(What to produce): Please retype the line that contains "DFT (PBEsol) run on delafossite CuAlO2" and all lines that follow it to the end of the entries below, exactly as they stand, with nothing added.

[Entries taken from a collection]
Ir6Ge2Si (No. 174) / MACE-MPA-0 (machine-learned potential) (remark: without LO-TO splitting) / top optical phonon 385 cm⁻¹
GaPdFeMn (No. 216) / r2SCAN meta-GGA / calculated band gap 0.00 eV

Formula  Symmetry  System  Method  Lowest zone-center optical phonon frequency (MLIP, imaginary shown as negative) [cm^-1]  Highest zone-centre mode wavenumber from an ML force field neglecting LO/TO splitting [cm^-1]  Lowest vibrational wavenumber among modes that double the unit cell (machine-learned force field, negative when imaginary) [cm^-1]  MLIP minimum phonon frequency ω_min (negative if imaginary, otherwise 0) [cm^-1]  MLIP maximum phonon frequency [cm^-1]  MLIP-predicted mean phonon wavenumber [cm^-1]
BaFeSi2O6  C2/c  element: Fe  PET-OMat, harmonic, on a structure that the potential relaxed and DFT didn't  29  987  21  0  1085  416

DFT results

formula	space group	theory	net spin moment [Bohr magnetons per atom]
Ca2LaNbO6	P21, #4	r²SCAN	0.00
Mg2RuZn	F-43m, #216	r²SCAN	0.00
LiFeF4	Cmmm	r2SCAN+U	0.00
MnOF	Pnma	GGA-PBE	0.00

DFT results

When the LaPtGe2 (105) surface (Immm, No. 71) is calculated with r2SCAN, the surface energy is 0.9 J/m2. When Cd in Al9Ga27N36 is calculated with VASP (PBE+U), the log10 of the hole capture coefficient is -7.38 cm³/s and the radiative electron capture coefficient is 0.480 10⁻¹³ cm³/s. When ThPt2 (I4/mmm, No. 139) is calculated with r2SCAN, the net magnetic moment is 0.0 μB/atom. When the (010) surface of SiNI (Pca21) is calculated with HSE06, with the vacuum from r²SCAN+rVV10, the ionisation energy by HSE06 is 5.65 eV and the electron affinity by HSE06 is 2.10 eV. When YPb3 (Pm-3m, No. 221) is calculated with PBE, the net magnetic moment is 0.0 μB/atom. We ran r²SCAN+rVV10 on KRh2Sb2 (I4/mmm, No. 139) and found that its net magnetic moment is 0.0 μB/atom. We ran HSE06 on HfB2O5 (P21/c, No. 14) and found that its calculated band gap is 6.3 eV. When ThFeH6 (R-3m, No. 166) is calculated with r2SCAN, the density is 7.88 g/cm³ and the cohesive energy is 3.50 eV/atom. When the Σ = 5 (210) CSL boundary in Cu with B and Zr segregants is calculated with our DFT code (PBE), the work of separation is 3.06 J/m², the segregation energy is -1.59 eV per solute and the boundary expansion is 1.02 Å. When Li3OCl (P4/nmm, No. 129) is calculated with HSE06, the calculated least direct gap is 6.20 eV. When the Cd2GeS4 (101) surface (I-42m, No. 121) is calculated with HSE06, with the vacuum from r²SCAN+rVV10, the ionisation energy by HSE06 is 7.19 eV and the electron affinity by HSE06 at the most stable face is 3.98 eV. We ran r2SCAN on ScInS2 (R-3m) and found that its net magnetic moment is 0.0 μB/atom. When Os/Co/Rh(111), 80 °C, 10000 Pa is calculated with RPBE, the lowest exchange energy with the second layer is -0.08 eV, the barrier of O + H is 1.63 eV and the barrier of OH + H is 0.87 eV. When BaCuGe (Pnma) is calculated with r²SCAN, for its lowest face, the surface energy is 0.54 J/m² and the work function is 2.28 eV. We ran r2SCAN on perovskite ThTaN3 and found that its formation energy is -1.5 eV/atom. When Se in Al36Ga12N48 at +2% strain is calculated with our DFT code (r²SCAN, Freysoldt), the (+/−) depth is -0.602 eV and the correlation energy U is 1.31 eV. When the (0001) surface of PaPt6B2 (R-3m) is calculated with RPBE, the adsorption energy of C by RPBE is 3.79 eV, the adsorption energy of CH3 by RPBE is 0.73 eV and the adsorption energy of C less that of CH3 by RPBE is 3.06 eV. When an impurity atom of calcium in the Al17Ga19N36 lattice is calculated with HSE06 configuration-coordinate curves (equal parabolas), with PBE+U band edges corrected to HSE06, the barrier to hole capture is 0.132 eV. When Sr2TeCl2 (P-3m1, No. 164) is calculated with r²SCAN+rVV10, the net magnetic moment is 0.0 μB/atom. When Sm2Bi4O9 (Ibam, No. 72) is calculated with r2SCAN (remark: 4f moments left out), the net magnetic moment is 0.0 μB/atom. We ran r²SCAN+rVV10 on the TlScSe2 (0001) surface (P63/mmc, No. 194) (different surface termination) (remark: may be polar) and found that its surface energy is 0.8 J/m2. We ran HSE06 with spin-orbit coupling on NbO2Br (P21/m, No. 11) and found that its calculated band gap is 2.7 eV. When AgO (Fm-3m, No. 225) is calculated with r2SCAN, the volume is 12 Å³/atom. Experiment gives AgO (C2/c) a volume of 13.31 Å³/atom (diffraction). When the TlNbO4 (010) surface (P2/c, No. 13) is calculated with HSE06, with the vacuum from r²SCAN, the electron affinity by HSE06 is 4.14 eV and the ionisation energy by HSE06 is 7.70 eV.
First-principles data

Formula; Case; Functional; r(Li-Cl) [Å]
gaseous LiCl; name: lithium chloride; ωB97X-D3(BJ); 2.018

Simulation summary

In5P4Sb (R3m), (11-20) surface, 4.2 Å film by PBEsol → EA 3.66 eV
tetragonal NiPdFeMn (P4mm, no. 99), (110) surface, 7.6 Å thin film by optB88-vdW (remark: doubtful: it includes the strain energy of another functional's geometry) → γ_surf 1.98 J/m²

DFT (PBEsol) run on Al2AsSb (P-4m2), pressure: 2 GPa finished: relative volume change = -2.991 %
DFT (PBEsol) run on calcite-type MgCO3, pressure: 9 GPa finished: relative volume change = -6.736 %
DFT (PBEsol) run on 2H-Ag, pressure: 1.5 GPa finished: relative volume change = -1.238 %
DFT (PBEsol) run on Zn2STe (P3m1), pressure: 1 GPa finished: relative volume change = -1.595 %
DFT (PBEsol) run on RuO2 (P42/mnm), pressure: 6 GPa finished: relative volume change = -2.037 %
DFT (PBEsol) run on Pt2Al3 (P-3m1), pressure: 5 GPa finished: relative volume change = -2.794 %
DFT (PBEsol) run on delafossite AgInO2, pressure: 20 GPa finished: relative volume change = -12.13 %
DFT (PBEsol) run on Ca2PI (R-3m), pressure: 4 GPa finished: relative volume change = -8.621 %
DFT (PBEsol) run on L10 TiAl, pressure: 4 GPa finished: relative volume change = -3.065 %
DFT (PBEsol) run on RbLaO2 (R-3m), pressure: 5 GPa finished: relative volume change = -6.003 %
DFT (PBEsol) run on hcp Sc, pressure: 3 GPa finished: relative volume change = -4.674 %
DFT (PBEsol) run on hexagonal LiO, pressure: 3 GPa finished: relative volume change = -3.542 %
DFT (PBEsol) run on D022 TaAl3 (I4/mmm), pressure: 6 GPa finished: relative volume change = -3.912 %
DFT (PBEsol) run on delafossite CuAlO2 (R-3m), pressure: 8 GPa finished: relative volume change = -4.146 %
DFT (PBEsol) run on hcp Re (P63/mmc), at 7.5 GPa finished: relative volume change = -1.814 %
DFT (PBEsol) run on AlB2-type ZrB2 (P6/mmm), at 7.5 GPa finished: relative volume change = -2.798 %
DFT (PBEsol) run on InN, pressure: 3 GPa finished: relative volume change = -2.073 %
DFT (PBEsol) run on LiZnPS4 (I-4), at 1.5 GPa finished: relative volume change = -4.230 %
DFT (PBEsol) run on AlBPSb (P3m1), pressure: 3 GPa finished: relative volume change = -3.045 %
DFT (PBEsol) run on cristobalite-type BPO4 (I-4), at 4 GPa finished: relative volume change = -6.579 %
DFT (PBEsol) run on MgBe2N2 (P-3m1), pressure: 1.5 GPa finished: relative volume change = -0.768 %
DFT (r2SCAN) run on wurtzite CdTe (P63mc), pressure: 6 GPa finished: relative volume change = -10.77 %
DFT (PBEsol) run on NbAs (I41md), at 10 GPa finished: relative volume change = -4.943 %
DFT (PBEsol) run on Al2PSb (P3m1), at 0.5 GPa finished: relative volume change = -0.745 %
DFT (PBEsol) run on LaScO3 (P-6m2), at 3 GPa finished: relative volume change = -2.465 %
DFT (PBEsol) run on gray antimony (Sb), pressure: 0.5 GPa finished: relative volume change = -1.132 %
DFT (PBEsol) run on AlN, pressure: 20 GPa finished: relative volume change = -8.093 %
DFT (PBEsol) run on hexagonal La2O2S (P-3m1), at 6 GPa finished: relative volume change = -4.854 %
DFT (PBEsol) run on hcp Ti, pressure: 1.5 GPa finished: relative volume change = -1.219 %
DFT (PBEsol) run on hexagonal La2O3 (P-3m1), pressure: 10 GPa finished: relative volume change = -7.208 %
DFT (PBEsol) run on β-Sn (I41/amd), at 2 GPa finished: relative volume change = -3.219 %
DFT (PBEsol) run on Ti2InC (P63/mmc), pressure: 5 GPa finished: relative volume change = -3.268 %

(Solution for this task):
DFT (PBEsol) run on delafossite CuAlO2 (R-3m), pressure: 8 GPa finished: relative volume change = -4.146 %
DFT (PBEsol) run on hcp Re (P63/mmc), at 7.5 GPa finished: relative volume change = -1.814 %
DFT (PBEsol) run on AlB2-type ZrB2 (P6/mmm), at 7.5 GPa finished: relative volume change = -2.798 %
DFT (PBEsol) run on InN, pressure: 3 GPa finished: relative volume change = -2.073 %
DFT (PBEsol) run on LiZnPS4 (I-4), at 1.5 GPa finished: relative volume change = -4.230 %
DFT (PBEsol) run on AlBPSb (P3m1), pressure: 3 GPa finished: relative volume change = -3.045 %
DFT (PBEsol) run on cristobalite-type BPO4 (I-4), at 4 GPa finished: relative volume change = -6.579 %
DFT (PBEsol) run on MgBe2N2 (P-3m1), pressure: 1.5 GPa finished: relative volume change = -0.768 %
DFT (r2SCAN) run on wurtzite CdTe (P63mc), pressure: 6 GPa finished: relative volume change = -10.77 %
DFT (PBEsol) run on NbAs (I41md), at 10 GPa finished: relative volume change = -4.943 %
DFT (PBEsol) run on Al2PSb (P3m1), at 0.5 GPa finished: relative volume change = -0.745 %
DFT (PBEsol) run on LaScO3 (P-6m2), at 3 GPa finished: relative volume change = -2.465 %
DFT (PBEsol) run on gray antimony (Sb), pressure: 0.5 GPa finished: relative volume change = -1.132 %
DFT (PBEsol) run on AlN, pressure: 20 GPa finished: relative volume change = -8.093 %
DFT (PBEsol) run on hexagonal La2O2S (P-3m1), at 6 GPa finished: relative volume change = -4.854 %
DFT (PBEsol) run on hcp Ti, pressure: 1.5 GPa finished: relative volume change = -1.219 %
DFT (PBEsol) run on hexagonal La2O3 (P-3m1), pressure: 10 GPa finished: relative volume change = -7.208 %
DFT (PBEsol) run on β-Sn (I41/amd), at 2 GPa finished: relative volume change = -3.219 %
DFT (PBEsol) run on Ti2InC (P63/mmc), pressure: 5 GPa finished: relative volume change = -3.268 %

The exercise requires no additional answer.